At the ACNA parish, we study the four scripture readings for their Sunday service, and the Collect of the day, which is a modern English version of our own Western Rite Liturgy.

But God hasn’t released me to convert back to Anglicanism, and I don’t see Him doing so.

This is because the Orthodox claim that there is no Salvation outside The Church.

They mean The Orthodox Church, not some generic church or denomination.

Once you’ve been exposed to this claim / teaching, you really can’t unlearn it or be “unexposed” to it.

Do I think all my Anglican friends on both sides of this fence are “outside the church?”

Well, they are outside The Orthodox Church OFFICIALLY, but I think of them as being imperfectly joined to it at some level, and some of them as being closer to God than I am.  Maybe most of them being that way.
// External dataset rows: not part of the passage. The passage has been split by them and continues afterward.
We ran DFT (r2SCAN) on the (10-12) face of hexagonal barium titanium oxide (outermost layer 2 O, subsurface Ba3O3 (out of Ba4O4), Ti and O, from the bulk band edges) and found that its ionization potential is 4.99 eV.
We ran DFT (r2SCAN) on the (1 0 0) face of In4Pd2Y5 (Pbam) (outermost layer Y, subsurface In) and found that its work function is 3.49 eV.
{"compound": "CaZrTi2O7", "space_group": "C2", "method": "GGA-PBEsol", "hole effective mass mh* harmonically averaged over directions [m₀]": 1.975, "Voigt–Reuss–Hill shear modulus [GPa]": 37.35, "Hill Young's modulus EH [GPa]": 101.6, "Poisson's ratio (Hill)": 0.361, "vL (polycrystal) [km/s]": 6.823}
NiVSe2 in P2/c, No. 13
functional: r²SCAN
maximum local magnetic moment: 2.24 μ_B
magnetization: 0.00 T

LiLuS2 in R-3m, No. 166
functional: DD-RSH-CAM with spin-orbit coupling
calculated band gap E_g: 3.52 eV

K3Mg4Se4Br3 in Pmc21, No. 26
functional: r²SCAN
mean atomic volume: 30.0 Å^3/atom

Cu2S in P4212, No. 90
functional: r2SCAN+rVV10
calculated smallest direct bandgap minus fundamental bandgap of an isolated layer: 0.00 eV
isolated-layer ionization energy IE (work function if metallic): 5.48 eV
vacuum level offset ΔE_vac between the two sides of an isolated layer: 0.00 eV
calculated band gap increase from bulk to freestanding monolayer: 0.09 eV
2D magnetization M_2D of a freestanding layer: 0 μB per nm²

GaNbBr8 in Pmmn, No. 59
functional: HSE
calculated band gap E_g: 2.41 eV

SrBi3 in Pm-3m, No. 221
functional: r²SCAN
E_f: -0.48 eV atom⁻¹

LaAuO in R-3m
functional: r2SCAN+rVV10
mean atomic volume: 21.1 Å^3/atom

LiVO(PO4) in P1, No. 1
functional: r2SCAN+U
ρ_calc: 3.32 g/cc

Hg3Te2Cl2 in I213, No. 199
functional: r2SCAN+D3
E_f: -0.55 eV atom⁻¹

Li2Fe2TeSe3 in C2, No. 5
functional: r²SCAN
maximal altermagnetic spin-splitting energy: 0.33 eV
average altermagnetic spin splitting: 0.099 eV
stabilization energy of the best altermagnetic state over the best non-altermagnetic state: 73.0 meV per magnetic atom

Pb2PdI6 in P21/c
functional: r2SCAN+rVV10
ρ_calc: 6.55 g/cc
E_hull (compound itself excluded from the hull): 61 meV atom⁻¹
E_coh: 2.67 eV atom⁻¹

Mg5(OH)10·18H2O in P1, No. 1
functional: r2SCAN+rVV10
E_hull (compound itself excluded from the hull): 24 meV atom⁻¹

CsTlCl3 in P21/c
functional: r2SCAN+rVV10
magnetic moment per atom: 0.00 μB per atom

YRh4Al4 in P4/nmm, No. 129
functional: the learned potential PET-MAD, at its own relaxed structure and not DFT's
volume V after geometry optimisation with a machine-learned force field: 15.77 Å^3/atom
MLIP formation energy (MLIP-relaxed structures): -1.040 eV atom⁻¹
MLIP energy above competing phases (MLIP-relaxed structures): 58 meV atom⁻¹

YNi4In in F-43m, No. 216
functional: r²SCAN
magnetic moment per atom: 0.00 μB per atom

CaEuPb in Pnma, No. 62
functional: r²SCAN
maximum local magnetic moment: 6.98 μ_B
magnetization: 0.00 T
magnitude of the spin polarization at the Fermi level: 0.0 %
E(lowest non-FM order) − E(FM): -1 meV per magnetic atom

Unlike them, I’m accountable for what I know.  For me, I believe God originally founded One Visible  Church.  I believe this was His unchanging plan and design.  The Orthodox Church claims to be that Visible Church, and the claim is a sound one that can be backed up by history and sound doctrine.

I’m hanging with the Anglicans due to family and necessity.  Right now, it is helpful to me to supplement my Christian life with these two closer in parishes that compliment what I am already doing.

I still have hopes of being an Ambassador for Orthodoxy, but I know my Anglican friends are happy and content where they are.  So I accept them for who they are and rejoice in our commonalities.

I converted to Eastern Orthodoxy out of restlessness and necessity.  Salvation was offered there and I was having a dickens of a time finding it elsewhere.

But I Loved Anglicanism from my heart.  That love has never gone away, and probably never will.  That’s why I’m Western Rite, Liturgy of Saint Tikhon.

Sometimes you have to stick with what you really and deeply love.

This keeps your heart from getting too hard or discouraged.

It could take decades before conservative Anglicans convert to the Orthodox Church.  Two much negotiation and groundwork remains to be laid before that happens, in my opinion and experience.

In the meantime I will absorb the blessings I’m allowed to from my Anglican friends, and refrain from the ones my Church does not allow.  When I go forward with crossed arms to receive a blessing from Anglican and Episcopal priests, I believe I receive a blessing because they are still Icons of Christ.  Praying a Liturgy practically identical to my own conveys its own blessings, even when I can’t commune where I pray it when I’m “away from home.”

The Orthodox Western Rite is good, and a blessing, but I believe it can be and should be better.

If we make it better and more welcoming, I think it will be better for everyone.  Not compromised, but more user friendly and welcoming.  Not a rite more liberal / progressive, but one slightly more flexible and a tad more up to date.  Modern English finely done would be a good start.

Just my opinion, as of right now. There are reasons more Anglicans don’t convert, and some of those remain on us. If we “passed the peace” in our Western Rite services, that would forge deeper connections and help as well. Little things like these really aren’t little things at all. We need to learn this, IMO.